- **WHAT TO DO**: Would you please transcribe, exactly as written, the lines of the entries below starting at the one that holds "The HSE06 k-mesh" and ending at the one that holds "Mean electronic permittivity", both included?

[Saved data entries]
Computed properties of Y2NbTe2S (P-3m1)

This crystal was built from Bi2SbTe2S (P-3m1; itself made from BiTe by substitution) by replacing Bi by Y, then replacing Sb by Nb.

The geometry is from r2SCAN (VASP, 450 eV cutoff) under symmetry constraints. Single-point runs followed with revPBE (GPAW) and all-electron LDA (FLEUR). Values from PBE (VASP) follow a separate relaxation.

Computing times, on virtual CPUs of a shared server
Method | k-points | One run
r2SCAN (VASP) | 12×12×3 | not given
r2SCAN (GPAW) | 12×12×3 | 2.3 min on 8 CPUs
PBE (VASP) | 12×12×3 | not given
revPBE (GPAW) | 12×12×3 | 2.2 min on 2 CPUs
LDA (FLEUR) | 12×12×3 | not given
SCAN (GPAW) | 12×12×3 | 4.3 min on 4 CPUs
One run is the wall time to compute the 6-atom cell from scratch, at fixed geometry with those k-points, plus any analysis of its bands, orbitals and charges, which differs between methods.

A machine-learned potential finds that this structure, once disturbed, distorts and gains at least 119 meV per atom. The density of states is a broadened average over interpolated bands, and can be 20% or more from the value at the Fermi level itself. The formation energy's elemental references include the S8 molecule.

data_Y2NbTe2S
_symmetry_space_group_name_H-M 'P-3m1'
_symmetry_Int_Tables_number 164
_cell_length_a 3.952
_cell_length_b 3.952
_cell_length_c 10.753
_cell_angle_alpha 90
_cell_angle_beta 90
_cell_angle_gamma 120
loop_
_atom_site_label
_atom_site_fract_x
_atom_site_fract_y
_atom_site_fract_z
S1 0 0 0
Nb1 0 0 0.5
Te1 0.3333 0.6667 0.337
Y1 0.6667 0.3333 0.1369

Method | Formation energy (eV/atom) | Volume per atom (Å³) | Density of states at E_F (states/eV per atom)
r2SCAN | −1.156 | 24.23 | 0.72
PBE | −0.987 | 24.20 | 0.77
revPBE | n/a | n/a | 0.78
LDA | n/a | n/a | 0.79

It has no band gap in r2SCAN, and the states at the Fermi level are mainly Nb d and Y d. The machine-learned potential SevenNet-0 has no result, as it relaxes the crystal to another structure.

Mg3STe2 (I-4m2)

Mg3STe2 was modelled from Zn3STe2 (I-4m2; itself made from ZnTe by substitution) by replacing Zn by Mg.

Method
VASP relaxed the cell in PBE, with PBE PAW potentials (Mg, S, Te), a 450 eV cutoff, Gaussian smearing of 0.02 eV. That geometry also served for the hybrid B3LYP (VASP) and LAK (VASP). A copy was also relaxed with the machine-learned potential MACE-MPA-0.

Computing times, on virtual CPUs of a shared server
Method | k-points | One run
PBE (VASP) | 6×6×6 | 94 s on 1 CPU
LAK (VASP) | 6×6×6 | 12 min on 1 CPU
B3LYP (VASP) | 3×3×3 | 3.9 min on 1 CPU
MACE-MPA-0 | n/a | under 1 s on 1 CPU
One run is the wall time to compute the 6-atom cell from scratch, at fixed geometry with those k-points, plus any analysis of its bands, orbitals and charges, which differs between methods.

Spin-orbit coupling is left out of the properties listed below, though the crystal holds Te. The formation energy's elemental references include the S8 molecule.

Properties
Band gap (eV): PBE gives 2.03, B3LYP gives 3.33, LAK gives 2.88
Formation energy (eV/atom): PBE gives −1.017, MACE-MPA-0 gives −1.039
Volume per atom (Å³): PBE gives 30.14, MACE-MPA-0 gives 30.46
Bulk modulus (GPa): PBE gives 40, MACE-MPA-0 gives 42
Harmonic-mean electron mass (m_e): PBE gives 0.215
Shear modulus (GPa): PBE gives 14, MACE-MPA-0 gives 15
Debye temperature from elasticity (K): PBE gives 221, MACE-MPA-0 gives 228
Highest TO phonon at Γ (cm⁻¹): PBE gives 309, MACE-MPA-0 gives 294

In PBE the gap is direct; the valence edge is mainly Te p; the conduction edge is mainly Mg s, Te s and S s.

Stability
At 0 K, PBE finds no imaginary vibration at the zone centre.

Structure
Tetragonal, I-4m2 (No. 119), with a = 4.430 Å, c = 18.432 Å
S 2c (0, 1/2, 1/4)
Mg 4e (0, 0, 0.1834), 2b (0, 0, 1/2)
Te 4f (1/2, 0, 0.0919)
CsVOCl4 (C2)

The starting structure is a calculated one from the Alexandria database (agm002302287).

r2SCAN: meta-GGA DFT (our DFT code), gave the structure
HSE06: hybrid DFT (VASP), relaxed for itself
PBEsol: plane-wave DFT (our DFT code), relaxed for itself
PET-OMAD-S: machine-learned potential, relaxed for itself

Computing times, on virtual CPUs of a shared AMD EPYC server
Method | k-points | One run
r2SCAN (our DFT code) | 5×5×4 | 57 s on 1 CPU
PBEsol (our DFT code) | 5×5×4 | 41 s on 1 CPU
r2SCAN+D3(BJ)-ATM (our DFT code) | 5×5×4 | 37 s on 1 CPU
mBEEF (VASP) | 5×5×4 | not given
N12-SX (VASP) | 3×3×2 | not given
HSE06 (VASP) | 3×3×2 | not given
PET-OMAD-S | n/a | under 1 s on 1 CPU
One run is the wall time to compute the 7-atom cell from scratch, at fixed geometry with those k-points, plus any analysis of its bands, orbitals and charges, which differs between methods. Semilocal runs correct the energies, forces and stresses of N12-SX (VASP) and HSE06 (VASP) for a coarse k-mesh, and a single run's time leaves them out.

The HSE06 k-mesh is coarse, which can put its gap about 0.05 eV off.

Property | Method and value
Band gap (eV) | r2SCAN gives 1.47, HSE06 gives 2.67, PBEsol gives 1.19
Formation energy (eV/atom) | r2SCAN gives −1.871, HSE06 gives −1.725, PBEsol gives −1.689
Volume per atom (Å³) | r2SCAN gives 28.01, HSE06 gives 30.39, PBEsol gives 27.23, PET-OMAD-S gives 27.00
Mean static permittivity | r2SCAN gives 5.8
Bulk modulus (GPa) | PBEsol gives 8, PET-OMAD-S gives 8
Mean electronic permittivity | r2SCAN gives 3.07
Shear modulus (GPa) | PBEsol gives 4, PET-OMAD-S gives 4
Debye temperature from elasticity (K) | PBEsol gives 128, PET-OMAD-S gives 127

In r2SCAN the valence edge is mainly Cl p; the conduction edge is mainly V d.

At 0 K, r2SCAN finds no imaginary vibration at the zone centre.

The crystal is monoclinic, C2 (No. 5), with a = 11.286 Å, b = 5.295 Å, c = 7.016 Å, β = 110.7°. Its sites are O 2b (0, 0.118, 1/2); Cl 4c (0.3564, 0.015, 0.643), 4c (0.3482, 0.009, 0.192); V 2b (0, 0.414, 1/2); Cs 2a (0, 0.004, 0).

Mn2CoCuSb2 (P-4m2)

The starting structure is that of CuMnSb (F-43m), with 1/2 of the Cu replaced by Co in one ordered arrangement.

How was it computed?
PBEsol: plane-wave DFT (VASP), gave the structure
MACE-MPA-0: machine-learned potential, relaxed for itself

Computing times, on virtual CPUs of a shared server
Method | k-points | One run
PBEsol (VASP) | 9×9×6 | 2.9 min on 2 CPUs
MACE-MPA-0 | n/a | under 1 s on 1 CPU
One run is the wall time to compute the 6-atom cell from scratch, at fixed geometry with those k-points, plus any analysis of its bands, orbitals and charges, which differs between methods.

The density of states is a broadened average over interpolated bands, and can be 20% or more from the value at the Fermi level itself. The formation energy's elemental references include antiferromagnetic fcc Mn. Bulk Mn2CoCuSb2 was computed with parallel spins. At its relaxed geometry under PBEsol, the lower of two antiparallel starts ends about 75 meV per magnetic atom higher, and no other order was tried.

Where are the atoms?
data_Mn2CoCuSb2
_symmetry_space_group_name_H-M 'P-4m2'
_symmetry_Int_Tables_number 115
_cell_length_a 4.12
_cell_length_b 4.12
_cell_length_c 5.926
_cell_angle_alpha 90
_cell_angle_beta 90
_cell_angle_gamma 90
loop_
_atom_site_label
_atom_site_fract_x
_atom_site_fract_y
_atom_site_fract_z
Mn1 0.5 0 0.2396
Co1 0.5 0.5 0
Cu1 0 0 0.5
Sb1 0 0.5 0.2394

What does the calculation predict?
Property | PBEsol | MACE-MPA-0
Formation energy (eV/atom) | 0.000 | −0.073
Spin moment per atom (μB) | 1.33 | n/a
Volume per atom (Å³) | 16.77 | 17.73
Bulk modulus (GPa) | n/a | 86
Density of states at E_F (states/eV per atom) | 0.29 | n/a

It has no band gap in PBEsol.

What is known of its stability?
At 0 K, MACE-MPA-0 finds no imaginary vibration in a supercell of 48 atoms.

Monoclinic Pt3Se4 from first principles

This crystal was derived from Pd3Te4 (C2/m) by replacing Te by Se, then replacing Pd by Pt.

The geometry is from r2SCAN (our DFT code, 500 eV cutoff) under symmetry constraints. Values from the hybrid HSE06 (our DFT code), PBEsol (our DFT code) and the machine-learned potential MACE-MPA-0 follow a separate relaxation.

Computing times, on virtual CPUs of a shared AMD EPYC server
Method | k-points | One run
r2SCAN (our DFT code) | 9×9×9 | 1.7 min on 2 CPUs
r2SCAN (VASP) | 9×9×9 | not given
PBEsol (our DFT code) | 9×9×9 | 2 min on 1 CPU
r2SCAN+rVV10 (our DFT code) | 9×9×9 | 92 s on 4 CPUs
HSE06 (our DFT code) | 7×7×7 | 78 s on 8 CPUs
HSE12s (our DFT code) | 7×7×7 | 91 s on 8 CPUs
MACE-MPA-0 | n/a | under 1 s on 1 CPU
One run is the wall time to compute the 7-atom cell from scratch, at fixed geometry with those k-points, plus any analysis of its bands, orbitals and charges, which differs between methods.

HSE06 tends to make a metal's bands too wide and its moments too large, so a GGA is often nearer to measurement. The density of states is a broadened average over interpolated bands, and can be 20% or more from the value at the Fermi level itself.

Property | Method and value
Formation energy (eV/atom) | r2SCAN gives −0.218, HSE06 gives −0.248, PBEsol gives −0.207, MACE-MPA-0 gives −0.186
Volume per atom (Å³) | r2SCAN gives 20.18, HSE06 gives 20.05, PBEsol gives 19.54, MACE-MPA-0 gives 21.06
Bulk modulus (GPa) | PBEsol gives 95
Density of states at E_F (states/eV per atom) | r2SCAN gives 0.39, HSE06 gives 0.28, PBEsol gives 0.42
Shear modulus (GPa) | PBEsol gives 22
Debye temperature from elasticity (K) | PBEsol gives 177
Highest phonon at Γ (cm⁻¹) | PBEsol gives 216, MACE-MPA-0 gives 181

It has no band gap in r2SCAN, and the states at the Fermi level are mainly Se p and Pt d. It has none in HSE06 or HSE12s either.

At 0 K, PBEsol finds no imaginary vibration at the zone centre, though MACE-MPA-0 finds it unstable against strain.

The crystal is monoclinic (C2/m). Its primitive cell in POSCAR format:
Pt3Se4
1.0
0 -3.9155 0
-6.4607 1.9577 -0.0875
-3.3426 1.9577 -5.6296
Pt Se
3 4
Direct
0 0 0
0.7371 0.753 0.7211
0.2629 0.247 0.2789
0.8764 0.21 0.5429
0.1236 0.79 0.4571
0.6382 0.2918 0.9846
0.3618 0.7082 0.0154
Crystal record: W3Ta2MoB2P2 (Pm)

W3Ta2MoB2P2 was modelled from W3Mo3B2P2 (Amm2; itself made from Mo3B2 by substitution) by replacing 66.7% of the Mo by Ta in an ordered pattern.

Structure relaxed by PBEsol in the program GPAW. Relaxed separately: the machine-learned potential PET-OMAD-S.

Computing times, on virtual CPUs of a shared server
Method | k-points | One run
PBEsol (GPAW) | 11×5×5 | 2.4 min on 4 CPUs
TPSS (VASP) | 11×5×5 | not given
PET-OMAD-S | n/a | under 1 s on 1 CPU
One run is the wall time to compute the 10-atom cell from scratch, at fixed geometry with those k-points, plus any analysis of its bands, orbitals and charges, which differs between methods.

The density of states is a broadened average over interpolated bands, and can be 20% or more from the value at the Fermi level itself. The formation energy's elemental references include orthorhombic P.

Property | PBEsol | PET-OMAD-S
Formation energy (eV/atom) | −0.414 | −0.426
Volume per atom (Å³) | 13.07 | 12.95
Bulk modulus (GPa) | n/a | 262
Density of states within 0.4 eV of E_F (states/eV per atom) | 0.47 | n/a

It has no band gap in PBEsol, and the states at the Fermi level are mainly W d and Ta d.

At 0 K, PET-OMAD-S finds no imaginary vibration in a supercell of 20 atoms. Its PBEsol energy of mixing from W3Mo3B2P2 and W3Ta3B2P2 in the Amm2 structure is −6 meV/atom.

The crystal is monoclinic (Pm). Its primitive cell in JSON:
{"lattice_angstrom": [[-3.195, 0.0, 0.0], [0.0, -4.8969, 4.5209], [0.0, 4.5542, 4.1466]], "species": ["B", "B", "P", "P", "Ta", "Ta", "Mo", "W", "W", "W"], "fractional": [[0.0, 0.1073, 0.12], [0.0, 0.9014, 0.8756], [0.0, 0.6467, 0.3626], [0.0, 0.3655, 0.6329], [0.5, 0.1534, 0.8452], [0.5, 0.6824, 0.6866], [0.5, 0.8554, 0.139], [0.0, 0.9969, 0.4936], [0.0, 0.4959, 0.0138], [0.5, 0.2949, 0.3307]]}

- **RESULT BELOW**:
The HSE06 k-mesh is coarse, which can put its gap about 0.05 eV off.

Property | Method and value
Band gap (eV) | r2SCAN gives 1.47, HSE06 gives 2.67, PBEsol gives 1.19
Formation energy (eV/atom) | r2SCAN gives −1.871, HSE06 gives −1.725, PBEsol gives −1.689
Volume per atom (Å³) | r2SCAN gives 28.01, HSE06 gives 30.39, PBEsol gives 27.23, PET-OMAD-S gives 27.00
Mean static permittivity | r2SCAN gives 5.8
Bulk modulus (GPa) | PBEsol gives 8, PET-OMAD-S gives 8
Mean electronic permittivity | r2SCAN gives 3.07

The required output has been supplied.